Text excerpt
>>>

Thursday 23 February 2012

GIDApp No. 2

For my second Android™ project/application, which will remain unnamed for the moment, I will first need to gather some historical data from more than a couple of local (Malaysian) web sites. Some of this publicly available data go back as far as as 1985! It is insane to even contemplate fetching all this data by hand and so I had to come up with some kind of software to help me do that easily and quickly.

Previously, I would simply use PHP's fsockopen to quickly grab a web document or 2, or to masquerade as a browser, but this time fsockopen was simply not going to cut it. I needed something a lot easier to set up and one that could survive whatever robot traps there are on these kinds of sites usually.

Curl and Wget

When amateurs like me want to develop software that will masquerade as web robots or crawlers, the obvious choices are of course Wget and Curl. I have had limited experience with Wget, especially when setting up cron jobs on my web servers, but I have never had any with Curl. After quickly doing some research on both, I concluded the one more suited for my needs today is Curl.

It took me nearly 3 weeks, but today I have completed my "web robot" that successfully crawls all the necessary web sites, grabs any document I want, extracts just the information I need and puts it all, very nicely, into a MySQL database!

My custom web crawler, powered by PHP and Curl, is able to connect to a web site, manage cookies, send referrer data, request compressed web pages, navigate itself around a web site to get to the best parts, fetch the document containing the data I want, parse it, just extract the data I need, verify that it is correct, and save it all to the database! And it does this all at the rate of 1.5 minutes for one month's worth of data from one web site.

<<<

Task 1
Using the blog post about GIDApp No. 2, explain in one or two sentences why the writer did not rely on PHP's fsockopen this time.
Task 2
According to the blog post about GIDApp No. 2, into what kind of database does the finished web robot put the extracted information?

The data
>>>

Ge (Fd-3m), slip by 1/2[1-10] on (111), in the shuffle set, with 10×10²⁰ free electrons per cm³ | LDA on r2SCAN geometries (remark: not checked against measurements) | unstable stacking energy, atoms relaxed laterally as well as along the fault normal 892 mJ/m²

Computed values

rSCAN run on Ga3As2Sb [P31m], (10-10) surface, 6.2 Å film finished: E_vac − E_VBM = 5.47 eV
r²SCAN+rVV10 run on IrPdCo2Si2 [P4mm] finished: volume = 12.3 Å^3/atom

Simulation summary

r2SCAN predicts that Mg2BiN [R-3m] has a N(EF) of 0.097 per eV per atom.

r2SCAN gives YNi4Rh [Cmmm] a N(EF) of 0.84 per eV per atom.

r2SCAN predicts that CaAu2Al2 [P4/nmm] has a N(EF) of 0.39 per eV per atom.

r2SCAN+rVV10 gives Sr3Mg2Bi4 [C2/m] a N(EF) of 0.17 per eV per atom.

r2SCAN gives InGa6Al [Amm2] a N(EF) of 0.43 per eV per atom.

r2SCAN predicts that Ca5Zn6 [Cmmm] has a N(EF) of 0.78 per eV per atom.

r2SCAN+rVV10 predicts that BaSrPtGa [R3m] has a N(EF) of 1.05 per eV per atom.

r2SCAN predicts that Tb3Ni6Al2 [Im-3m] has a N(EF) of 0.59 per eV per atom.

r2SCAN gives Sc2AgSn3 [C2/c] a N(EF) of 0.53 per eV per atom.

r2SCAN predicts that FeNi3Pt12 [P4/mmm] has a N(EF) of 1.25 per eV per atom.

r2SCAN gives ScRhSb [F-43m] a N(EF) of 0.86 per eV per atom.

r2SCAN+rVV10 predicts that La3SeS2 [Immm] has a N(EF) of 0.59 per eV per atom.

r2SCAN gives Ba6PdAu2 [P21/c] a N(EF) of 0.83 per eV per atom.

r2SCAN gives KLi4Pd3F12 [Im-3] a N(EF) of 0.59 per eV per atom.

r2SCAN gives TaRh2 [C2/m] a N(EF) of 0.64 per eV per atom.

r2SCAN+rVV10 predicts that Ca5Bi3 [P63/mcm] has a N(EF) of 0.10 per eV per atom.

Simulation summary

We ran r2SCAN+rVV10 on SrNi4Ga2 (space group I4/mcm) and found that its ΔEf is -0.30 eV/atom.
When FeCu3Sb4Te4 (space group Pm, monoclinic) is calculated with HSE (remark: not the ground state), the ΔEf is -0.11 eV/atom.
We ran optPBE-vdW on Ni3V2O8 (space group Cmce) (remark: doubtful: it includes the strain energy of another functional's geometry) and found that its ΔEf is -1.81 eV/atom.
We ran HSE on W3CoNiAl3 (space group P-62c, hexagonal) (remark: doubtful: it includes the strain energy of another functional's geometry) and found that its ΔEf is 0.20 eV/atom.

Calculated properties

compound; functional; remark; result
TiGa3/ZnO(000-1) interface; DFT (r2SCAN); -; interface energy -1.39 J/m²
Fm-3m HoTe(100) on Cmcm CaTi2O4(001); r²SCAN+rVV10; -; "work of separation 1.17 J/m²; shortest distance across 2.15 Å; contact potential 0.54 eV"
orthorhombic Ru4Si3(001)/cubic Ir(110) junction; r²SCAN+rVV10; -; "work of separation 6.08 J/m²; shortest distance across 2.47 Å; contact potential -0.36 eV"
Au(111)/BaWO4(001) (scheelite type) stack; r²SCAN+rVV10; this method failed a lab check: a work of adhesion's change between two substrates; "work of separation 0.49 J/m²; work of adhesion (at most twice the metal's surface energy) 0.49 J/m²; contact angle 127 degrees"
TiSi on Si(001), with segregated Hf; DFT (r2SCAN); -; interface energy 1.22 J/m²
rhombohedral LaAlO3(10-14)/orthorhombic LaFeO3(100) junction; r²SCAN+rVV10; -; "work of separation 3.35 J/m²; shortest distance across 1.89 Å; interface dipole -0.17 eV"
tetragonal Cu2HgGeS4(001) grown on cubic MgAl2O4(100); r²SCAN+rVV10 with HSE06 band edges; -; "valence offset (film less substrate) 3.11 eV; conduction offset (film less substrate) -3.08 eV"
TiSi2(111) (Fddd)/TaN(10-11) (P-62m) junction; r²SCAN+rVV10; -; "work of separation 2.55 J/m²; shortest distance across 1.80 Å; contact potential 0.49 eV"
orthorhombic TiP2S6(110)/cubic CaO(100) junction; r²SCAN+rVV10; -; "work of separation 0.27 J/m²; shortest distance across 2.98 Å; interface dipole 1.13 eV"
AlAs0.75P0.25/GaAs0.75P0.25 interface grown on GaAs(110); HSE06 + spin-orbit coupling; -; "electron barrier from the first layer into the second 0.073 eV; hole barrier from the first layer into the second -0.587 eV; calculated first layer's gap 1.982 eV; calculated second layer's gap 1.468 eV"
Ti2AlN/Cd2SeTe(001) interface; r²SCAN with HSE06 band edges; "this method failed a lab check: a barrier's change between two contacts on one III–V crystal; this method failed a lab check: a barrier's change between two nitrides or other such compounds on Si or Ge"; "electron barrier -0.24 eV; hole barrier 1.34 eV"
B1 ErAs(100)/hexagonal NbB2(10-11) junction; r²SCAN+rVV10; -; "work of separation 1.53 J/m²; shortest distance across 2.18 Å; contact potential -0.33 eV"
NiRe on amorphous HfSiO4; DFT (r2SCAN); "a learned potential made the glass; this method failed a lab check: effective work function on HfO₂"; effective work function 4.482 eV
TiCu/GaP(001) interface; DFT (r2SCAN); -; interface energy -0.27 J/m²
orthorhombic CaTiO3(100)/cubic PbSe(110) junction; r²SCAN+rVV10; -; "work of separation 0.51 J/m²; shortest distance across 2.52 Å; interface dipole -0.18 eV"
single-layer GaS supported on TaN(110); r²SCAN+rVV10 with HSE06 band edges; "the sheet didn't stay whole; this method failed a lab check: a barrier's change between two contacts, against spectra"; "electron barrier 1.071 eV; hole barrier 2.203 eV"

CrTa4NbSi6 (P2/m) / PBEsol / electronic DOS in a window of about ±0.4 eV centered on the Fermi energy: 0.630 states/eV per atom / spin polarisation near the Fermi level: 0.23 % / Voigt–Reuss–Hill shear modulus: 49.74 GPa / isotropic Young's modulus in the Voigt–Reuss–Hill (VRH) scheme: 134.2 GPa / largest atomic spin magnetic moment: 1.845 Bohr magnetons / ν (Hill average): 0.349
Ni$_{6}$TeSe$_{7}$ (Cm, monoclinic), fixed Pd$_{6}$TeSe$_{7}$ cell / HSE06 / electronic DOS in a window of about ±0.4 eV centered on the Fermi energy: 0.401 states/eV per atom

Simulation summary

monoclinic HfO$_{2}$, Be at the Hf position (BeHf), spin state with total moment 0 μB for defect charge 0 and 1 μB for defect charge -1, metastable form of the defect at charge -1 by HSE06 + one-dimensional multiphonon theory (remark: it has rearranged away from the named sites; the same atoms are lower as another defect; one charge is never the lowest (negative U); the carrier changes its orbital on the way; one vibration describes it poorly; the host also self-traps holes; other routes probably dominate; such values missed their lab check badly, and real capture can be far faster) → direct non-radiative multiphonon capture cross-section for holes at 300 K, defect initially in charge state -1 1.1e-23 cm², direct non-radiative multiphonon capture cross-section for holes at 450 K, defect initially in charge state -1 4.2e-21 cm², nonradiative hole capture coefficient at 300 K, direct multiphonon emission, for a centre initially in charge state -1 7.3e-17 cm³/s, activation energy of the hole capture cross section near 300 K for charge state -1 0.45 eV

<<<

Output 1
Fsockopen was not going to cut it for this job. The writer needed something a lot easier to set up that could also survive whatever robot traps such sites usually have.

Output 2
A MySQL database.